Dimension table specifics

When a job starts, a MaxCompute dimension table pulls full data from the specified partition. The `partition` parameter supports functions such as `max_pt()`. When the cache expires and reloads, the `partition` parameter is re-parsed to pull data from the latest partition. If you use `max_two_pt()`, the dimension table can pull data from two partitions. Otherwise, you can specify only a single partition.
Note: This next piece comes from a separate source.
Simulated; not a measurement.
{"formula": "VBr3", "space_group": "P-1", "property": "dielectric response", "method": {"name": "r²SCAN+U+rVV10 (U = 1 eV on V) finite displacements for the vibrations and the Born charges, by forces and Berry phases, and HSE06 perturbation theory for the electronic permittivity, at 0 K, in its magnetic order", "program": "dft", "known_error": "In our tests of this method on magnetic insulators in which HSE06 gave a value, most of them with a U, the electronic permittivity was typically 5% from the measured one (12 crystals, whose mean errors reached 10%), and the static one typically 7% (15, many measured at room temperature, whose mean errors reached 21%), but no tested crystal was made of layers or chains."}, "notes": ["Perturbation theory here doesn't take r²SCAN with spin, so the electronic permittivity is HSE06's, on the same structure.", "The indices and the reflectance, at normal incidence, hold well below the gap and above the vibrations, and the polarisability is by Clausius and Mossotti's relation. A single permittivity is a mean over directions, and the single index and the reflectance follow from the mean electronic permittivity. The principal indices are listed lowest first, and the birefringence is their spread.", "Tensors have x along a and y in the plane of a and b, and a Born tensor is that of the atom at its site's listed position, with a row for each direction of the field. An element's sites are numbered in the structure's order.", "The listed frequencies are harmonic, at Γ and transverse, with each degenerate set given once. Stability away from Γ wasn't calculated.", "The remaining notes are on the crystal's structure and ground state.", "In our tests on five chlorides and bromides, the gap in r²SCAN with a U was up to 1.5 eV too narrow.", "r²SCAN+U+rVV10 can choose the wrong magnetic order, or give one to a crystal that really has none.", "With a U, an order of the d orbitals can distort a crystal far more than it really does."], "caution": "Some of these results are doubtful; see the notes after them.", "values": {"static_permittivity": 6.36, "electronic_permittivity": 4.32, "ionic_permittivity": 2.05, "refractive_index": 2.08, "principal_refractive_indices": [1.902, 2.155, 2.165], "birefringence": 0.263, "reflectance_below_the_gap": 0.123, "electronic_polarisability_Å3_per_formula_unit": 13.8, "static_permittivity_tensor": [[7.65, -0.24, -0.34], [-0.24, 7.33, -0.53], [-0.34, -0.53, 4.11]], "electronic_permittivity_tensor": [[4.67, -0.04, -0.11], [-0.04, 4.62, -0.18], [-0.11, -0.18, 3.66]], "born_charges_e": [{"site": "V", "mean": 2.94, "tensor": [[3.64, -0.2, -0.25], [-0.19, 3.4, -0.41], [-0.26, -0.4, 1.79]]}, {"site": "Br1", "mean": -1.03, "tensor": [[-1.58, 0.56, 0.21], [0.57, -0.93, 0.33], [0.21, 0.3, -0.57]]}, {"site": "Br2", "mean": -0.95, "tensor": [[-0.58, 0.04, -0.34], [0.11, -1.69, 0.25], [-0.29, 0.25, -0.6]]}, {"site": "Br3", "mean": -0.96, "tensor": [[-1.48, -0.4, 0.38], [-0.48, -0.79, -0.17], [0.34, -0.15, -0.62]]}], "infrared_active_frequencies_cm-1": [78, 102, 109, 146, 153, 182, 219, 239, 300], "permittivity_that_each_adds": [0.0, 0.04, 0.07, 0.04, 0.01, 0.06, 0.8, 0.86, 0.17], "other_optical_frequencies_cm-1": [62, 64, 91, 112, 131, 137, 138, 144, 179, 222, 263, 265], "highest_polar_longitudinal_frequency_cm-1": 321}, "structure": {"cell": {"a": 6.395, "b": 6.395, "c": 7.148, "alpha": 90.1, "beta": 116.46, "gamma": 118.97}, "sites": [["V", "2i", 0.1714, 0.3291, 0.0008], ["Br", "2i", 0.0097, 0.4313, 0.2367], ["Br", "2i", 0.3057, 0.08, 0.2385], ["Br", "2i", 0.3384, 0.2735, 0.7612]], "relaxed_in": "r²SCAN+U+rVV10 (U = 1 eV on V)", "starting_structure": "a calculated one from the Materials Cloud three-dimensional crystals database, as copied in the data set Massive Atomic Diversity"}, "ground_state": {"method": "r²SCAN+U+rVV10", "program": "dft", "energy_above_hull_meV_per_atom": 0, "magnetic_order": "ferromagnetic", "kind_of_order_is_decided_in_this_method": false}, "notes_on_the_results": {"notes": ["Light that passes straight through the layers has indices of 2.142 and 2.165, which differ by 0.023.", "For a field straight across the layers the static permittivity is 4.11. Of the 2.05 that the ions add to the mean permittivity, 0.86 comes from the vibration at 239 cm⁻¹ (kinetic energy 72% V and 28% Br), 0.80 from that at 219 cm⁻¹ (76% V and 24% Br) and 0.17 from that at 300 cm⁻¹ (79% V and 21% Br). The polar vibrations' mean frequency, weighted by what each adds and taken over inverse squares, is 215 cm⁻¹. That leaves out those under 109 cm⁻¹, which together add only 0.04.", "The lowest optical vibration's kinetic energy is 100% Br, and the highest one's 79% V and 21% Br.", "Where the gap without exact exchange is narrow or closed, as it is here, HSE06's electronic permittivity can be far off.", "The structure's symmetry forbids piezoelectricity.", "For comparison, the crystal was relaxed again and calculated wholly in PBEsol, with a U of 2.4 eV on V, without dispersion forces. Its volume there is 4.7% larger. Its gap on the k-mesh is then 1.00 eV. That gives a mean electronic permittivity of 4.75 and a static one of 6.77, with the lowest vibration at 46 cm⁻¹. That relaxation, and any run in PBEsol with phonons or Berry phases, count in this record's times, but not in its values.", "The remaining notes are on the crystal's structure and ground state.", "The crystal's relaxation began in space group R-3 with 8 atoms in the primitive cell, and didn't keep that symmetry.", "Only estimates put some other structures of this formula higher, so one may still be lower. They rest partly on a stored DFT result in the DFT code's r²SCAN+U, shifted by a fit to the scale of the DFT code's r²SCAN+U+rVV10, and partly on structures that a learned potential relaxed, and DFT didn't.", "The magnetic order is undecided, since the lowest states are too close to rank with confidence.", "The gap depends on the order: in r²SCAN+U+rVV10 and on the same k-points, another state, with opposed spins and no net moment, has a gap that is 0.31 eV wider."]}, "run_times": {"this_property": ["r²SCAN+U+rVV10 finite-difference Γ-point phonons with their ground state (8 atoms, 5×5×5 k-mesh, spin-polarised): 6.0 min on 16 vCPUs (AMD EPYC).", "r²SCAN+U+rVV10 single point with Berry-phase polarisation, 25 runs (8 atoms, 6×6×6 k-mesh, spin-polarised): 16 to 40 s each on 16 vCPUs, summing to 13 min.", "HSE06 single point (8 atoms, 48 k-points, spin-polarised): 8.9 min on 16 vCPUs (AMD EPYC).", "HSE06 DFPT permittivity and Born charges with their ground state (8 atoms, 48 k-points, 4×4×4 k-mesh for the field's response in a reduced basis, 6×6×6 k-mesh for the sum of the electric susceptibility, 2×2×2 k-mesh for the exact exchange in that response, spin-polarised): 93 min on 32 vCPUs (AMD EPYC).", "PBEsol+U single point, 4 runs (8 atoms, spin-polarised): from 8 s (3×3×3 k-mesh, light settings) to 19 s (48 k-points) on 4 vCPUs (AMD EPYC), summing to 52 s.", "PBEsol+U search for the lowest filling of the orbitals, 2 runs (8 atoms, 12 k-points, spin-polarised, light settings): 6 to 21 s each on 4 vCPUs (AMD EPYC).", "PBEsol+U relaxation, 2 runs (8 atoms, spin-polarised): 17 s (180 k-points, 2 steps) and 28 s (80 k-points, 10 steps) on 16 vCPUs (AMD EPYC).", "PBEsol+U single point with band energies, 3 runs (8 atoms, 180 k-points, spin-polarised): from 13 s (bands at 32 k-points) to 24 s (bands at 340 k-points) on 16 vCPUs (AMD EPYC), summing to 54 s.", "PBEsol+U DFPT Γ-point phonons, permittivity and Born charges with their ground state (8 atoms, 5×5×5 k-mesh, 6×6×6 k-mesh for the field's response in a reduced basis, 384-point k-mesh for the sum of the electric susceptibility, spin-polarised): 7.7 min on 16 vCPUs (AMD EPYC).", "Together these used 60 vCPU-hours."]}}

Parameter	Description	Data type	Required	Default value	Remarks
cache	The cache policy.	String	Yes	None	Currently, MaxCompute dimension tables support only the `ALL` policy, which must be explicitly declared. This policy is suitable for scenarios where the remote table is small and has many MISS KEYs (where the ON condition fails to associate data during a join between the source table and the dimension table). ALL: Caches all data in the dimension table. Before the job runs, the system loads all data from the dimension table into the cache. All subsequent dimension table queries are performed through the cache. If data is not found in the cache, the key does not exist. The full cache is reloaded after it expires. Note Because the system loads dimension table data asynchronously, when you use CACHE ALL, you must increase the memory for the dimension table join node. The increased memory size should be at least four times the data volume of the remote table. The specific value depends on the MaxCompute storage compression algorithm. If the MaxCompute dimension table is large, consider using the SHUFFLE_HASH hint to distribute the dimension table data evenly across all concurrent instances. For more information, see How do I use the SHUFFLE_HASH hint for a dimension table?. When using a very large MaxCompute dimension table, if frequent JVM garbage collection causes job exceptions and increasing the memory for the dimension table join node does not help, switch to a key-value dimension table that supports an LRU Cache policy, such as an ApsaraDB for HBase dimension table.
cacheSize	The maximum number of data records to cache.	Long	No	100000	If the dimension table data volume exceeds `cacheSize`, the error `Row count of table <table-name> partition <partition-name> exceeds maxRowCount limit` occurs. Important Because a large dimension table consumes a lot of JVM heap memory and slows down job startup and dimension table updates, confirm whether you need to cache this much data. If you do, manually increase this parameter.
cacheTTLMs	The cache timeout period, which is the cache update interval.	Long	No	Long.MAX_VALUE (never updates)	The unit is milliseconds.
cacheReloadTimeBlackList	The disallowed cache refresh time. The cache is not updated during the time period specified by this parameter.	String	No	None	Prevents the cache from being updated during critical periods, such as traffic peaks during a promotion, which could cause job instability. For more information about how to configure this parameter, see How do I configure the cacheReloadTimeBlackList parameter?.
maxLoadRetries	The maximum number of attempts to update the cache, including the initial data pull at job startup. If this number is exceeded, the job fails.	Integer	No	10	None.

Data type mapping

For more information about the data types supported by MaxCompute, see Data types (2.0).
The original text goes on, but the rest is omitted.